- TASK STATEMENT
Using the records that appear below, write out exactly the lines from the one with "Calculations on CaF2-type" through the one with "With GGA-PBEsol, we obtain for AlBN2", keeping both end lines.

- DATA FOR REVIEW
Calculated properties

Calculations on Pb₂ZrSnO₆ (Pmm2, No. 25) (+1% biaxial strain in the (001) plane) with GGA-PBE yield a lattice constant a of 4.190 Å, a lattice constant b of 8.330 Å, a lattice constant c of 4.201 Å, a density of 8.158 g/cm³, a mean distance to the nearest neighbour of 2.149 Å and a shortest distance from Zr to its first shell of neighbours of 1.978 Å.
Calculations on Pb₃SSe₂ (Immm, No. 71) with PW91 yield a calculated smallest direct gap of 0.483 eV.
With LDA, we obtain for half-Heusler LuNiSb (F4̄3m, No. 216) (+1.2% biaxial strain in the (111) plane) an energy relative to the unstrained cell of 3.213 meV/atom and a mean in-plane stress, positive in tension of 2.625 GPa.
With PET-MAD-S 1.6 (machine-learned potential), we obtain for CaAg₃ (I4/mmm, No. 139) a volume of 20 Å³ per atom.
With HSE06@PBE, we obtain for Sr₆SiGeO₂ (Pmma, No. 51) (Pmma order with 33% unlike pairs) a calculated band gap of 0.8 eV.
With r²SCAN, we obtain for SiO₂ (I4₁/amd, No. 141) a density of 3.892 g/cm³, a mean distance to the nearest neighbour of 1.760 Å, a lattice constant a of 3.488 Å, a lattice constant c of 8.427 Å and a shortest distance from Si to another atom of 1.760 Å. In the lab, SiO2 (phase not stated) shows a density of 2.6 g/cm³ (298 K).
With RPBE, we obtain for La₂RuAlO₆ (P4/mmm, No. 123) (remark: doubtful: it includes the strain energy of another functional's geometry) a formation energy of -2.4 eV per atom.
With r²SCAN, we obtain for MgZnSc4O8 (F-43m) a lattice constant a of 8.756 Å, a density of 3.933 g/cm³, a mean distance to the nearest neighbour of 2.051 Å, a shortest distance from Sc to its first shell of neighbours of 2.112 Å and a longest distance from Sc to its first shell of neighbours of 2.121 Å.
Calculations on LiNi (Pm3̄m, No. 221) with PW91 (remark: doubtful) yield a density of states within about 0.2 eV of the Fermi level of 0.777 states/eV per atom.
Calculations on CuAlO2 (P63/mmc) (on the lattice of CuGaO2) with GGA-PBEsol (remark: without LO-TO splitting) yield a highest zone-center phonon of 756 cm⁻¹. Measurements on unstrained CuAlO2 (delafossite, R-3m) find a highest zone-centre phonon of 767 cm⁻¹ (powder, Raman spectroscopy).
With r²SCAN, we obtain for Cd4SSe2Te (Pm) (+2% biaxial strain in the (001) plane) a hole mass (harmonic mean over directions) of 0.280 m_e, an energy relative to the unstrained cell of 4.670 meV/atom and a mean in-plane stress, positive in tension of 1.377 GPa.
Calculations on CsCl-type ScRu (-3% uniaxial strain along [110]) with GGA-PBEsol yield a lowest optical phonon at the zone centre (negative if imaginary) of 212.7 cm⁻¹.
With GGA-PBEsol, we obtain for Rb₃Y₂P₃ (R3̄m, No. 166) a volume of 42 Å³ per atom.
With GGA-PBE, we obtain for a sheet of C a work function of 4.3 eV.
With PET-MAD-S 1.6 (machine-learned potential), we obtain for In₄AsN₃ (P4̄3m, No. 215) (+2.25% uniaxial strain along [111]) an energy relative to the unstrained cell of 4.239 meV/atom and a uniaxial stress, positive in tension of 3.308 GPa.
Calculations on Sc₂MnS₄ (Fd3̄m, No. 227) (+0.8% uniaxial strain along [001]) with PW91 yield a calculated band gap of 0.7 eV.
Calculations on HgBe3S2Se2 (Pmm2) with HSE06@PBE yield a calculated smallest direct gap of 2.404 eV.
With r²SCAN, we obtain for CdSnO3 (C2/m) (-2% biaxial strain in the (001) plane) (remark: doubtful) a hole mass (harmonic mean over directions) of 4.857 m_e and an energy relative to the unstrained cell of 5.829 meV/atom.
Calculations on Cd₂GeSiO₆ (R3, No. 146) (+0.8% uniaxial strain along [0001]) with r²SCAN yield a volume of 11 Å³ per atom.
With HSE, we obtain for cinnabar (HgS) (P3221) (-3% biaxial strain in the (0001) plane, other dimensions held) a calculated smallest direct gap of 1.746 eV. As measured, unstrained HgS (hexagonal, P3121) has a band gap of 2.0 eV (300 K).
Calculations on Hf2ZrTiO8 (P-4m2) (+2.4% biaxial strain in the (001) plane, other dimensions held) with PBE0 yield a calculated smallest direct gap of 4.666 eV.
With PBE+U, we obtain for CoZnVO₄ (P4₁22, No. 91) a largest spin moment on one atom of 2.710 μB.
With MACE-MPA-0+D3(BJ) (machine-learned potential), we obtain for CaMgOS (Cm, No. 8) (remark: doubtful: the cells may differ in a second way, such as a distortion that only some of them made, so their differences needn't come from the stated change) an energy relative to the R3m order of 34.56 meV/atom.
Calculations on TiSSe (R3m, No. 160) with PBE+D3(BJ) yield a formation energy of -1.2 eV per atom.
With PBE+U, we obtain for MnFeB₂O₆ (P1̄, No. 2) a lattice constant a of 4.631 Å, a lattice constant b of 4.664 Å and a lattice constant c of 5.538 Å.
Calculations on a 2D sheet of MgI₂ (-1.6% uniaxial strain in its plane, at right angles to a shortest lattice vector) with PBE+D3(BJ) yield an electron affinity of 2.7 eV.
Calculations on CaF2-type CoSi₂ (at 12 GPa) with SCAN (remark: without LO-TO splitting) yield a highest zone-center phonon of 386 cm⁻¹.
Calculations on MgCdSTe (R3m, No. 160) with GGA-PBE yield a volume of 29 Å³ per atom.
With GGA-PBEsol, we obtain for AlBN2 (Cm) a volume of 9 Å³ per atom.
Calculations on Cd₂SSe (P3m1, No. 156) with GGA-PBE yield a hole mass (harmonic mean over directions) of 0.281 m_e.
With GGA-PBE, we obtain for W (Fm-3m) a lattice constant a of 4.040 Å, a density of 18.52 g/cm³ and a mean distance to the nearest neighbour of 2.857 Å. When W (bcc, Im-3m) is measured, the density is 19.27 g/cm³. When W (γ (fcc, A1), Fm-3m) is measured, a = 4.13 Å (film, 298 K).
With PW91, we obtain for Na₃As (Fm3̄m, No. 225) (remark: doubtful: the gap is so narrow that the bands may be crossed or inverted) a calculated band gap of 0.1 eV.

- RESULT
Calculations on CaF2-type CoSi₂ (at 12 GPa) with SCAN (remark: without LO-TO splitting) yield a highest zone-center phonon of 386 cm⁻¹.
Calculations on MgCdSTe (R3m, No. 160) with GGA-PBE yield a volume of 29 Å³ per atom.
With GGA-PBEsol, we obtain for AlBN2 (Cm) a volume of 9 Å³ per atom.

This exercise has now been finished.